Part III shows in detail why the triangles swept out by the radius vector need to stay the same. The way Newton defined the size of the force in terms of parallelogram attached to the otherwise undisturbed path (no inverse square law yet mentioned!) gives rise to constant areas of the triangles – no matter what the size of the force is!

In Part IV the inverse square law in introduced – the changing force is associated with one side of the parallelogram denoting the deviation from motion without force. Feynman has now introduced the velocity as distance over time which is equal to size of the tangential line segments over the areas of the triangles. He created a separate ‘velocity polygon’ of segments denoting velocities. Both polygons – for distances and for velocities – look elliptical at first glance, though the velocity polygon seems more circular (We will learn later that it has to be a circle).

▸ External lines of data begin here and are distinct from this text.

When C14H10O2N2Cl2 in P-1 is calculated with r2SCAN+rVV10, the dNN(H–O) is 1.00 Å, the dNN(C–H) is 1.08 Å, the dNN(C–N) is 1.30 Å, the dNN(C–O) is 1.34 Å, the nearest-neighbour C–C distance is 1.38 Å and the dNN(C–Cl) is 1.74 Å.
When Ti3WAl in C2/m is calculated with r2SCAN, the nearest-neighbour W–W distance is 2.64 Å, the dNN(Ti–W) is 2.69 Å and the nearest-neighbour Al–Al distance is 2.70 Å.
When ErMoO4F in P21/c is calculated with r2SCAN, the dNN(Mo–O) is 1.73 Å and the dNN(Er–F) is 2.19 Å.
When Sr5Si3 in I4/mcm is calculated with r2SCAN, the nearest-neighbour Si–Si distance is 2.46 Å and the dNN(Sr–Si) is 3.27 Å.
When SrGe5 in Imma is calculated with r2SCAN, the nearest-neighbour Ge–Ge distance is 2.57 Å and the dNN(Sr–Ge) is 3.21 Å.
When Tl2HgBe2F8 in R-3m is calculated with r2SCAN+rVV10, the dNN(Be–F) is 1.51 Å, the dNN(Hg–F) is 2.36 Å and the dNN(Tl–F) is 2.46 Å.
We ran r2SCAN+rVV10 on C28H46Li2N4 in P-1 and found that its dNN(C–H) is 1.08 Å, its nearest-neighbour C–C distance is 1.37 Å, its dNN(C–N) is 1.46 Å and its dNN(Li–N) is 2.11 Å.
When Ta4GeSi in P4/mcc is calculated with r2SCAN, the nearest-neighbour Ge–Ge distance is 2.56 Å, the nearest-neighbour Si–Si distance is 2.56 Å and the dNN(Ta–Si) is 2.61 Å.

| Compound | Symmetry | Case | Method | Remark | ΔE_sub [eV] |
|---|---|---|---|---|---|
| Hf3ZrRh2 | P4mm, No. 99 | vanadium substitutional on Hf (next to 5 Hf, 4 Rh and 4 Zr), 1 in 12 | GAM | doubtful: it includes the strain energy of another functional's geometry | 0.89 |
| La2Pd4Ga3Al | C222 | Cu substituting for Pd (site 1 of 3), 1 in 12 | r2SCAN meta-GGA | - | 0.99 |
| double perovskite Sr2LuBiO6 | - | Hf substitutional on Lu, 1 in 4 | r2SCAN meta-GGA | doubtful | -0.44 |
| LiSrBi | P4/nmm, No. 129 | Cd substitutional on Li, 1 in 8 | rev-vdW-DF2 | doubtful: it includes the strain energy of another functional's geometry | 1.16 |
| KNa2CrO4 | I-42m, No. 121 | Sr substitutional on K, 1 in 4 | r2SCAN meta-GGA | - | -2.04 |
| Ga4Al3Sb7 | R3, No. 146 | Zn substitutional on Ga (site 2 of 2), 1 in 8 | r2SCAN meta-GGA | - | 0.61 |
| rhombohedral Sb2Te3 | R-3m | Ni substituting for Sb, 1 in 14 | SevenNet-l3i5 (machine-learned potential) | doubtful: it includes the strain energy of another functional's geometry | 0.50 |
| W5Si3 | C2/c | Hf substituting for W (15-fold site), 1 in 20 | PET-OMAD-S (machine-learned potential) | - | -0.95 |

In Part V Rubinstein expounds that the geometrical equivalent of the change in velocity being proportional to 1 over radius squared times time elapsed with time elapsed being equivalent to the size of the triangles (I silently translate back to dv = dt times acceleration). Now Feynman said that he was confused by Newton’s proof of the resulting polygon being an ellipse – and he proposed a different proof:
Newton started from what Rubinstein calls the sun ‘pulsing’ at the same intervals, that is: replacing the smooth path by a polygon, resulting in triangles of equal size swept out by the radius vector but in a changing velocity.  Feynman divided the spatial trajectory into parts to which triangles of varying area e are attached. These triangles are made up of radius vectors all at the same angles to each other. On trying to relate these triangles to each other by scaling them he needs to consider that the area of a triangle scales with the square of its height. This also holds for non-similar triangles having one angle in common.

Part VI: Since ‘Feynman’s triangles’ have one angle in common, their respective areas scale with the squares of the heights of their equivalent isosceles triangles, thus basically the distance of the planet to the sun. The force is proportional to one over distance squared, and time is proportional to distance squared (as per the scaling law for these triangles). Thus the change in velocity – being the product of both – is constant! This is what Rubinstein calls Feynman’s big insight. But not only are the changes in velocity constant, but also the angles between adjacent line segments denoting those changes. Thus the changes in velocities make up for a regular polygon (which seems to turn into a circle in the limiting case).

Part VII: The point used to build up the velocity polygon by attaching the velocity line segments to it is not the center of the polygon. If you draw connections from the center to the endpoints the angle corresponds to the angle the planet has travelled in space. The animations of the continuous motion of the planet in space – travelling along its elliptical orbit is put side-by-side with the corresponding velocity diagram. Then Feynman relates the two diagrams, actually merges them, in order to track down the position of the planet using the clues given by the velocity diagram.

In Part VIII (embedded also below) Rubinstein finally shows why the planet traverses an elliptical orbit. The way the position of the planet has finally found in Part VII is equivalent to the insights into the properties of an ellipse found at the beginning of this tutorial. The planet needs be on the ‘ray’, the direction determined by the velocity diagram. But it also needs to be on the perpendicular bisector of the velocity segment – as force cause a change in velocity perpendicular to the previous velocity segment and the velocity needs to correspond to a tangent to the path.